About a year ago, I noticed I was starting to get a bit irritated with the sensation of him nursing at night… you could say I was having some aversive type feelings about it. Although, some nights it was also fine.

I would go back and forth feeling like I wanted to night wean and then being fine with the night wakes and the nursing. They were quick. They were sweet. I loved the snuggles. I loved the sound of his sleepy voice when he said “mama… milkies”. I loved the feeling of his soft hands on my skin. I loved the smell of his hair. I loved that he was still getting the nutrition of breast milk as he started preschool and just generally as the day nursing was slowly diminishing.

So I started to listen to my body and nurse during those wakes until I wanted him to unlatch and then I would gently unlatch him. I’ve been slowly decreasing the length of the feeds for the past year. Welp. I know. That sounds like a long time. It was a long time, but it was the pace that felt right for me. I didn’t really have a set plan to night wean or any type of goal. I just wanted to see how he responded and tune into my own instincts night by night about how to navigate it.

I started building other sleep associations in, mostly rubbing his back or patting his back, telling him “back to sleep” or “that’s enough”. There was a little bit of crying sometimes when I would unlatch and encourage him back to sleep, then it turned into whimpers, and then he just started rolling over quietly and going back to sleep.

I would reassure him “I know sweetheart. I know this is hard. You want milkies and I’m saying it’s time to sleep. I’m going to rub your back and help you back to sleep.”

I had been fine with this for a long time. He usually only wakes once or twice a night, and will sleep all the way through occasionally.

But something switched. Last Saturday night, I was just ready… like, tonight! There was no longer a question. I was ready to support him through night weaning. And I can tell you I felt 100% confident and excited about it! That confidence came slowly because I really needed to know that he was ready for it too, that it could be sweet, and that he would know what was going on. I wanted to be able to communicate with him.

And after all these years of practicing supporting his emotions (he’s 4), I felt 100% confident in knowing that it was okay for him to express his sadness about this huge change and it was still okay for me to hold the boundary.

It was also comforting for me to know that he will still be nursing during the day, mostly at bedtime and in the morning, which I’m completely happy with continuing.

This happened quickly for us because we had read a lot of night weaning books in the distant past and I knew he would understand what we were doing. I read him “Sally Weans From Night Nursing”, by Lesli D. Mitchell, MSW. He wanted me to read it over and over again. I like this book because it aligns with our own sleep arrangement, and it’s something I felt he could really relate to.

So we talked about it, and I asked him how he felt about trying to have ‘no milkies’ tonight when he wakes up. He said an enthusiastic, “Yeah!” I took that as a good sign.
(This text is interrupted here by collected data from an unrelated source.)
Relaxed surfaces of Tl2Te19Ga4In4 (P-4)

Miller indices refer to the conventional cell with roughly a = 11.8 Å, c = 7.2 Å. A slab's termination, or an adsorbate's site, needn't be the most stable one. Unless it was free, the lattice is the bulk crystal's, which may come from another functional.

A (110) slab (8 Ga, 8 In, 38 Te and 4 Tl atoms), relaxed in r2SCAN with the first 26 atoms held:
58
Lattice="7.1683 0 0 0 16.673 0 0 0 29.918" pbc="T T F"
Te 7.023 2.733 11.336
Te 7.047 11.014 11.409
In 1.742 4.202 12.78
Ga 5.408 4.219 12.784
Tl 1.721 0 12.859
Tl 5.448 0 12.859
Te 0 8.336 12.859
In 1.742 12.471 12.937
Ga 5.408 12.454 12.933
Te 3.693 2.798 14.325
Te 7.047 5.659 14.308
Te 3.686 11.015 14.367
Te 7.023 13.94 14.382
Te 3.482 6.828 15.537
Te 0.122 9.786 15.536
Te 0.145 1.523 15.592
Te 3.476 15.206 15.656
Te 3.575 4.168 17.027
Ga 1.76 8.262 16.976
In 5.426 8.258 16.993
Te 3.593 12.505 17.027
Ga 1.76 0.075 17.077
In 5.426 0.078 17.061
Te 3.476 9.803 18.397
Te 3.482 1.508 18.517
Te 0.145 6.813 18.462
Te 0.189 1.411 7.145
Te 0.172 9.867 7.202
Te 3.435 6.929 7.384
Te 3.464 15.147 7.404
In 5.48 0.07 8.638
Ga 1.715 0.034 8.71
In 5.434 8.543 8.677
Ga 1.718 8.502 8.758
Te 3.521 12.626 8.949
Te 3.531 4.516 8.954
Te 3.495 1.48 10.162
Te 0.076 6.941 10.181
Te 0.107 15.202 10.195
Te 3.475 9.794 10.298
Te 3.69 5.783 11.409
Te 3.7 13.901 11.383
Te 0.125 15.209 18.572
Te 7.065 2.753 19.658
Te 3.669 5.537 19.712
Te 3.663 13.918 19.705
Te 7.026 10.986 19.826
Te 7.093 0.004 20.911
Tl 1.489 8.089 21.112
Tl 5.068 8.6 21.202
Ga 5.36 12.503 21.23
Ga 5.365 4.079 21.281
In 1.779 12.457 21.271
In 1.802 4.031 21.36
Te 7.025 14.072 22.575
Te 7.028 5.596 22.667
Te 3.754 2.7 22.754
Te 3.725 11.206 22.835

A (210) slab (8 Ga, 8 In, 38 Te and 4 Tl atoms), relaxed in r2SCAN with the first 33 atoms held:
58
Lattice="7.1683 0 0 0 26.3623 0 0 0 28.6074" pbc="T T F"
Ga 5.408 1.246 11.79
In 1.742 1.261 11.798
Ga 1.76 14.554 11.806
In 5.426 14.563 11.792
Te 7.023 8.347 12.472
Te 3.482 21.448 12.481
Te 0.122 12.653 12.69
Te 3.686 25.79 12.694
Tl 1.721 5.272 13.053
Tl 5.448 5.272 13.053
Te 3.575 18.454 13.053
Te 3.686 11.117 13.411
Te 0.122 24.254 13.416
Te 7.023 2.198 13.633
Te 3.482 15.459 13.625
In 1.742 9.284 14.308
Ga 5.408 9.298 14.316
In 5.426 22.344 14.314
Ga 1.76 22.353 14.299
Te 3.476 2.996 15.243
Te 7.047 16.18 15.161
Te 3.693 7.463 15.329
Te 0.145 20.509 15.251
Te 3.593 0 15.689
Te 0 13.181 15.689
Te 3.693 18.899 16.049
Te 0.145 5.853 16.128
Te 3.476 23.366 16.135
Te 7.047 10.182 16.218
Ga 1.76 4.009 17.079
In 5.426 4.018 17.064
In 1.742 17.078 17.071
Ga 5.408 17.064 17.062
Te 7.029 19.028 7.196
Te 3.719 21.856 8.051
Tl 1.94 15.997 8.216
Tl 5.618 16.153 8.158
In 1.797 20.1 8.935
Ga 5.363 20.081 8.948
Te 7.026 0.28 9.949
Te 3.454 13.674 9.947
Te 3.686 18.155 9.961
Te 7.088 23.608 10.726
Te 3.699 2.995 10.776
Te 0.139 16.503 10.964
Te 7.047 20.66 10.972
Te 3.481 11.002 17.67
Te 3.688 15.047 17.671
Te 3.508 7.932 18.042
Te 0.138 2.249 18.082
Te 0.073 13.637 18.684
Te 3.472 5.056 18.819
Te 7.001 17.893 18.92
Ga 1.697 11.704 19.501
In 5.476 11.604 19.565
Te 3.685 15.403 20.414
Te 0.209 9.937 20.657
Te 3.45 12.829 21.308

A (120) slab (8 Ga, 8 In, 38 Te and 4 Tl atoms), relaxed in r2SCAN with the first 33 atoms held:
58
Lattice="7.1683 0 0 0 26.3623 0 0 0 28.6126" pbc="T T F"
Ga 1.76 14.524 11.574
In 5.426 14.507 11.576
In 1.742 1.403 11.669
Ga 5.408 1.405 11.685
Te 7.047 20.676 12.425
Te 3.476 7.427 12.472
Te 3.686 3.22 12.598
Te 0.122 16.371 12.565
Tl 1.721 10.545 12.979
Tl 5.448 10.545 12.979
Te 3.575 23.726 12.979
Te 0.122 4.718 13.393
Te 3.686 17.87 13.361
Te 7.047 0.414 13.533
Te 3.476 13.663 13.486
In 1.742 19.687 14.29
Ga 5.408 19.685 14.273
Ga 1.76 6.566 14.384
In 5.426 6.583 14.382
Te 3.482 25.981 15.031
Te 7.023 12.854 15.09
Te 3.693 21.596 15.133
Te 0.145 8.433 15.288
Te 0 2.636 15.615
Te 3.593 15.817 15.615
Te 0.145 23.201 15.942
Te 3.693 10.038 16.097
Te 7.023 18.781 16.14
Te 3.482 5.654 16.199
Ga 1.76 25.069 16.847
In 5.426 25.052 16.848
In 1.742 11.948 16.941
Ga 5.408 11.95 16.958
Te 3.463 23.216 7.14
Tl 1.912 26.061 8
Tl 5.584 26.129 8.015
Te 0.155 20.513 8.127
In 5.383 22.341 9.008
Ga 1.822 22.358 9.028
Te 7.018 2.214 9.751
Te 3.469 15.192 9.751
Te 0.135 24.181 10.028
Te 0.079 18.585 10.589
Te 0.137 12.629 10.715
Te 3.705 25.856 10.75
Te 3.488 21.472 10.91
Te 7.076 4.912 17.697
Te 3.683 13.809 17.783
Te 0.122 0.56 17.856
Te 3.643 7.668 18.1
Te 3.689 2.201 18.435
Te 7.025 11.13 18.809
Te 3.459 24.301 18.84
Ga 5.486 3.948 19.586
In 1.698 3.952 19.652
Te 3.621 0.226 20.354
Te 3.728 5.78 20.406
Te 7.006 3.016 21.445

It’s been a week now, and he is waking a little more frequently, and I’ve noticed it’s taking him a little longer to fall back asleep. He’s had a few little protests, not even crying, and will persist in asking, but is easily redirectable to a snuggle or rubbing/patting his back.

The first night when he woke and asked to nurse and I said “remember, we’ll have milkies in the morning, let’s just snuggle, he said ‘okay mom’ and rolled over.

Today he said, ‘let’s try it the old way just for one night and then go back’. I validated his feeling of wanting milkies at night still and had to gently remind him that we’re just doing milkies at bedtime and in the morning. He didn’t say anything and went off to play.

I’m loving the snuggles without having to pull my jammies up and lay there until I can’t take it anymore. I hope this is helpful in some way friends, and thank you for being on the receiving end of our bittersweet night weaning journey. Although I am 100% confident in this decision, my heart feels a twinge of sadness at this gentle letting go of babyhood. I want you to know that there’s no one ‘right’ way to night wean your child. It can be as unique as your relationship, and as gentle as you need it to be.

My son said earlier today, “Someday I won’t want your milkies anymore” and I said softly in sort of a sigh, ‘yeah’.